Year after year they anticipate the lunchtime reunion, the reminiscing, the look back on their childhoods in north Minneapolis.

They'll pay $20 for a luncheon spread of chicken wild rice soup and their choice of egg salad or tuna salad sandwiches and an ice cream sundae for dessert. The time together: priceless.

"I am almost at the end of my life," Raen said. "What I miss most are the friendships. These are the boys and girls I grew up with."

Though they attended all the same schools, Raen and Ring didn't graduate together. With enrollment that often topped 3,000 students, North High had summer and winter graduations until 1949, around the time high schools in the suburbs and other parts of north Minneapolis began to open their doors.
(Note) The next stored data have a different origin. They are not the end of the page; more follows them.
## cubic TiCrFeGa [F-43m], Ca atom occupying a Ga lattice site, at the defect's most favorable μ limit
ML-r²SCAN with HSE06 band edges results
remark: further charges may be stable
formation energy with Fermi level in mid gap: 2.87 eV

## rhombohedral ordered GaAs₀.₅P₀.₅ [R3m], Cu atom occupying a Ga lattice site, at the defect's most favorable μ limit
ML-r²SCAN with HSE06 band edges results
remark: further charges may be stable
formation energy with Fermi level in mid gap: 0.66 eV

## kesterite-type Cu₂ZnGeSe₄, antisite Zn on the Cu sublattice, at the defect's most favorable μ limit
ML-r²SCAN with HSE06 band edges results
remark: further charges may be stable
formation energy with Fermi level in mid gap: 0.39 eV

## CaAs2O6 [P-31m], V on Ca's site, in the growth that favours it most
ML-r²SCAN with HSE06 band edges results
remark: further charges may be stable
formation energy with Fermi level in mid gap: 1.42 eV

## hexagonal Li₂Sr₂AsP [P-6m2], La atom occupying a Sr lattice site
an ML model of the study of a defect (r²SCAN, against HSE06's band edges) results
remark: further charges may be stable
defect's formation energy in mid-gap, under the growth that favours it: 0.03 eV

## cubic ThPaO₄ [Fd-3m], interstitial H atom, at the defect's most favorable μ limit
ML-r²SCAN with HSE06 band edges results
remark: further charges may be stable
formation energy with Fermi level in mid gap: 1.30 eV

## tetragonal Ba₂GeO₄ [I4/mmm], interstitial O, at the defect's most favorable μ limit
ML-r²SCAN with HSE06 band edges results
remark: further charges may be stable
formation energy with Fermi level in mid gap: 2.24 eV

## Ga4Sb3As [P-43m], Mo on Ga's site, in the growth that favours it most
ML-r²SCAN+rVV10 with HSE06 band edges results
remark: further charges may be stable
formation energy with Fermi level in mid gap: 2.64 eV

## orthorhombic BaTi₄O₉ [Pmmn], Cl atom occupying an O lattice site, at the defect's most favorable μ limit
ML-r²SCAN with HSE06 band edges results
remark: further charges may be stable
formation energy with Fermi level in mid gap: 0.59 eV

## cubic Cs₃OCl [Pm-3m], Bi atom occupying a Cs lattice site, at the defect's most favorable μ limit
ML-r²SCAN+rVV10 with HSE06 band edges results
remark: further charges may be stable
formation energy with Fermi level in mid gap: 1.69 eV

## cubic ordered In₀.₇₅Ga₀.₂₅P [P-43m], Zn atom occupying a Ga lattice site
an ML model of the study of a defect (r²SCAN, against HSE06's band edges) results
remark: further charges may be stable
defect's formation energy in mid-gap, under the growth that favours it: 0.07 eV

## cubic TiPtGe [F-43m], Sb atom occupying a Ge lattice site, at the defect's most favorable μ limit
ML-r²SCAN with HSE06 band edges results
remark: further charges may be stable
formation energy with Fermi level in mid gap: -0.06 eV

## NaPrSe2 [Fd-3m], F on Se's site, in the growth that favours it most
ML-r²SCAN+rVV10 with HSE06 band edges results
remark: further charges may be stable
formation energy with Fermi level in mid gap: 0.00 eV

## cubic ordered AlAs₀.₈₇₅P₀.₁₂₅ [F-43m], interstitial As, at the defect's most favorable μ limit
ML-r²SCAN with HSE06 band edges results
remark: further charges may be stable
formation energy with Fermi level in mid gap: 3.52 eV

## S2C [Fd-3], interstitial Mn
an ML model of the study of a defect (r²SCAN, against HSE06's band edges) results
remark: further charges may be stable
defect's formation energy in mid-gap, under the growth that favours it: 2.51 eV

## rhombohedral CuGePS [R3m], Mg atom occupying a Cu lattice site, at the defect's most favorable μ limit
ML-r²SCAN with HSE06 band edges results
remark: further charges may be stable
formation energy with Fermi level in mid gap: 0.95 eV

## orthorhombic WSnS₄ [Cmm2], Sn vacancy defect, at the defect's most favorable μ limit
ML-r²SCAN+rVV10 with HSE06 band edges results
remark: further charges may be stable
formation energy with Fermi level in mid gap: 1.83 eV

## Ga2AlSb3 [I-4m2], Mg on Ga's site, in the growth that favours it most
ML-r²SCAN+rVV10 with HSE06 band edges results
remark: further charges may be stable
formation energy with Fermi level in mid gap: 0.26 eV

## tetragonal ordered In₀.₅Al₀.₅Sb [P-4m2], antisite In on the Al sublattice, at the defect's most favorable μ limit
ML-r²SCAN+rVV10 with HSE06 band edges results
remark: further charges may be stable
formation energy with Fermi level in mid gap: -0.03 eV

## CaCd2Se3 [Cc], Li on Ca's site
an ML model of the study of a defect (r²SCAN+rVV10, against HSE06's band edges, with one trapped carrier's self-interaction removed) results
remark: further charges may be stable
defect's formation energy in mid-gap, under the growth that favours it: 0.31 eV

## monoclinic Be₂Ge₂AsP₃ [P2/c], Ni atom occupying a Be lattice site, at the defect's most favorable μ limit
ML-r²SCAN with HSE06 band edges results
remark: further charges may be stable
formation energy with Fermi level in mid gap: 1.12 eV

## orthorhombic Sr₃Hf₂Th₃O₁₃ [Pnma], Sr vacancy defect, at the defect's most favorable μ limit
ML-r²SCAN with HSE06 band edges results
remark: further charges may be stable
formation energy with Fermi level in mid gap: -0.23 eV

## trigonal Sr₃Al₃Ge₂SbO₁₄ [P321], Mg atom occupying an Al lattice site, at the defect's most favorable μ limit
ML-r²SCAN with HSE06 band edges results
remark: further charges may be stable
formation energy with Fermi level in mid gap: 0.57 eV

## monoclinic P₂S₇ [P2₁/c], N atom occupying a S lattice site, at the defect's most favorable μ limit
ML-r²SCAN+rVV10 with HSE06 band edges results
remark: further charges may be stable
formation energy with Fermi level in mid gap: 1.82 eV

Their graduation year was one of extremes on many fronts, weather included. Raen graduated in the bitter cold of January 1936. On graduation night, frost gathered at the hem of her red formal gown and dripped on her gold shoes as it melted.

In June, as a record heat wave swept the country, men shed their jackets to beat the heat at a commencement party at Spring Park on Lake Minnetonka. The grads, many of whom would eventually ship off to fight in World War II, ate, drank punch and danced the night away, gracefully, Ring recalled.

"It was very sophisticated compared to what they do today," he said. "You just held a woman in your arms and she held you."

For immigrants, the answer was North High

European immigrant families populated north Minneapolis, patronizing the neighborhood delis, bakeries and dry goods shops that reminded them of home.

Raen's Russian-born parents settled there, seeking a solid education and a route to relative prosperity for their children.

"North High was that answer," Raen said.

Before the G.I. Bill opened the door to more suburban home growth, North High drew students from Brooklyn Center, Robbinsdale, Plymouth and Golden Valley, along with other northern and western suburbs.

The Polars traveled in packs. Most students walked miles to school, no matter the weather, picking up a classmate or three at each corner along the way.

"By the time we got to the front door, it was like a parade," Ring said.

The North High teachers were tough, Raen recalled, and their first principal, Waldo W. Hobbs, terrified students. The Polar football field is named in his honor.

The school had a statewide reputation for academic excellence. Raen, Ring and many of their classmates entered the University of Minnesota as third-quarter sophomores.

The Class of 1936 yielded professors and many an entrepreneur. After flying B-24s in World War II, Ring ran his family construction company until retirement. Business magnate Robert Short, who bought the Minneapolis Lakers and moved them to Los Angeles, was a classmate. He later bought the Washington Senators baseball team and moved them to Texas.

Class members didn't formally gather until 1961, when they celebrated their 25th reunion. The next celebration was the 40th. As they've aged, the gatherings have taken on more urgency, with Byerly's becoming the hot spot for the dwindling crowd.

Raen and Ring are among the last graduates able to keep the tradition going. The third longtime planning committee member, Lordean Wick, died May 11, three months before this year's reunion. Her friends have dedicated the get-together to her memory.

Never knowing which celebration will be the last, Ring and Raen plan to round up as many classmates as they can each August to sit, visit and maybe even dance.

"We'll try for another one if we're still around," Ring said. "It gives me inspiration to last another year."